Jay Gruden squashes perception that Alabama defenders don't produce in NFL

Alabama dominates college football in a way few teams ever have. In the last two seasons, the Crimson Tide has lost just two games, winning one national title and narrowly missing a second.

The strength of 'Bama, year after year, is their defense. Nick Saban coaches it, Nick Saban knows it, and Nick Saban demands the best from his players. 

Oddly, however, a few recent Alabama defenders drafted to the NFL have not produced. Or at least their production did not match their draft status. 

It's not too hard to pick names that fit that perception. Rolando McClain. Terrance Cody. Dre Kirkpatrick. And at running back, Trent Richardson didn't help.

Still, the Redskins invested heavily in the Tide during the 2017 draft. Their top two picks played for Saban's defense last year, and Washington coach Jay Gruden does not buy any part of the perception that 'Bama products regress in the NFL.
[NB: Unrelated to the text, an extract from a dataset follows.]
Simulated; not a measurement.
{"formula": "SrLa3Au4", "space_group": "P4/mmm", "property": "relaxed structure and formation energy", "method": {"name": "r²SCAN", "program": "our DFT code", "known_error": "On alloys and other crystals with few anions or none in our tests, it missed measured formation enthalpies by 0.05 eV per atom and volumes by 1.5% on average. Its competing phases and elements may have used any of our builds. Put on one zero, their energies agreed within 0.13 meV per atom in nine of ten, but about one magnetic run in fifty ended in another state."}, "notes": ["A learned potential took the relaxation's first steps, and DFT finished it. No distortion of lower symmetry was looked for, except any that an order of spins or orbitals brings, so the crystal may be unstable against one.", "The values with spin–orbit coupling rest on a further run, with no atom moved. All the others leave it out. In our tests on six compounds, our DFT code and VASP differed by 0.01 eV per atom on average in the coupling's effect on the formation energy.", "The hull is built from a list of measured and predicted phases of these elements, in the same method. Most of those were relaxed by a learned potential and then loosely by DFT, which in a few left the potential's cell as it was.", "In our tests the cohesive energies of 22 transition metals missed by 0.4 eV per atom on average, and a compound carries its elements' errors in proportion.", "The states at the Fermi level are averaged over about 0.1 eV.", "A label such as La1 counts that element's sites, in the structure's order.", "The formation energy is relative to fcc Sr (ferromagnetic in r²SCAN, unlike the real metal; the moments lower that metal by about 8 meV per Sr atom), double hcp La and fcc Au.", "Our list of phases has no other structure of this formula, so none was compared."], "structure": {"cell": {"a": 5.35, "c": 7.538}, "sites": [["Sr", "1a", 0, 0, 0], ["La", "1b", 0, 0, 0.5], ["La", "1c", 0.5, 0.5, 0], ["La", "1d", 0.5, 0.5, 0.5], ["Au", "4i", 0, 0.5, 0.2604]], "relaxed_in": "r²SCAN", "before_relaxation": {"source": "a calculated one from the Alexandria database", "space_group": "P4/mmm", "cell": {"a": 5.381, "c": 7.549}, "sites": [["Sr", "1a", 0, 0, 0], ["La", "1b", 0, 0, 0.5], ["La", "1c", 0.5, 0.5, 0], ["La", "1d", 0.5, 0.5, 0.5], ["Au", "4i", 0, 0.5, 0.2607]]}}, "values": {"formation_energy_eV_per_atom": -0.825, "energy_above_hull_meV_per_atom": 55, "cohesive_energy_eV_per_atom": 4.24, "band_gap_eV": 0.0, "states_at_fermi_level_per_eV_per_atom": 0.78, "unenhanced_sommerfeld_coefficient_mJ_per_K2_per_mol_of_atoms": 1.84, "density_g_per_cm3": 9.94, "volume_Å3_per_atom": 26.97, "magnetic_order": "none", "formation_energy_with_spin_orbit_eV_per_atom": -0.838, "band_gap_with_spin_orbit_eV": 0.0, "states_at_fermi_level_with_spin_orbit_per_eV_per_atom": 0.76, "dimensions_of_bonding": 3, "is_polar": false, "nearest_neighbours_Å": {"La–Au": 3.23, "Sr–Au": 3.32}, "neighbours": {"Sr": "8 Au at 3.32 Å and 6 La (2 at 3.77 and 4 at 3.78 Å)", "La1": "8 Au at 3.23 Å, 2 Sr at 3.77 Å and 4 La at 3.78 Å", "La2": "8 Au at 3.32 Å, 2 La at 3.77 Å and 4 Sr at 3.78 Å", "La3": "8 Au at 3.23 Å and 6 La (2 at 3.77 and 4 at 3.78 Å)", "Au": "6 La (4 at 3.23 and 2 at 3.32 Å), 2 Sr at 3.32 Å and 1 Au at 3.61 Å"}, "lowest_mixture_of_other_formulas": [{"formula": "LaAu", "space_group": "Cmcm", "share_of_atoms": 0.75, "formation_energy_eV_per_atom": -0.9, "structure_is_from": "the Materials Project"}, {"formula": "SrAu", "space_group": "P2_1/m", "share_of_atoms": 0.25, "formation_energy_eV_per_atom": -0.822, "structure_is_from": "the Materials Project"}], "energy_above_that_mixture_meV_per_atom": 55}, "notes_on_the_results": {"notes": ["No lower state came from starting with parallel or opposed spins."]}, "run_times": {"relaxation_and_ground_state": ["The learned potential PET-MAD, first guess at the structure, which DFT may not use (8 atoms): 11 s on 4 vCPUs (AMD EPYC).", "Our DFT code, r²SCAN single point, 12 runs: from 8 s (8 atoms, 150 k-points, light settings) to 56 s (16 atoms, 100 k-points, spin-polarised, light settings) on 4 vCPUs (AMD EPYC), summing to 3.9 min.", "Our DFT code, r²SCAN single point (16 atoms, 96 k-points, spin-polarised, light settings): 17 s on 16 vCPUs (AMD EPYC).", "Our DFT code, r²SCAN relaxation (8 atoms, 245 k-points, 4 steps): 8 s on 16 vCPUs (AMD EPYC).", "Our DFT code, r²SCAN single point with band energies (8 atoms, 216 k-points, bands at 100 k-points): 31 s on 4 vCPUs (AMD EPYC).", "Our DFT code, r²SCAN single point with density of states (8 atoms, 108 k-points, 864-point k-mesh for the density of states): 16 s on 4 vCPUs (AMD EPYC).", "Our DFT code, r²SCAN+SOC single point with density of states (8 atoms, 108 k-points, 864-point k-mesh for the density of states): 23 s on 16 vCPUs (AMD EPYC).", "Together these used 32 vCPU-minutes."]}}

"I don’t see any negative whatsoever with them going to Alabama," Gruden said late Friday night.

The 'Skins selected Jonathan Allen in the first round and Ryan Anderson in the second. Both guys started on the Tide's front seven, and both players dominated.

"They come there and they are well coached. Anytime you watch college football, and you watch other defenses, no disrespect, and then you flip on an Alabama game, it’s different," Gruden said. "The speed is different. They are well-coached, they are in their gaps, they play hard, they play physical, and that’s from Week 1 until the end. That has to appeal to you as a coach. They are using their hands, they are physical, they are chasing the ball, they are running to the ball."

The perception, right or wrong, has two main positions. The first is that the Alabama defense looks so good because it is full of five-star recruits. When everyone is good, or great, on the college level, it's hard to truly judge any singular player's game tape. The second is that Saban is so exhausting, so demanding of his players, they arrive to the NFL with too many reps.

For those around the NFL, both theories are laughable. Pro scouts know game tape. How else can they judge a future first rounder when he matches up against a walk-on? And for every alleged 'Bama bust, think about Haha Clinton-Dox or Landon Collins or C.J. Mosley or Dont'a Hightower. 

Might some Tide players get overdrafted because of their success and high profile? That's a different conversation. What's certain is the Redskins are quite confident in both of their Alabama draft picks.

"We know they are both highly intelligent guys. They understand football, understand X’s and O’s and they both play very hard with a high motor and they are well-coached."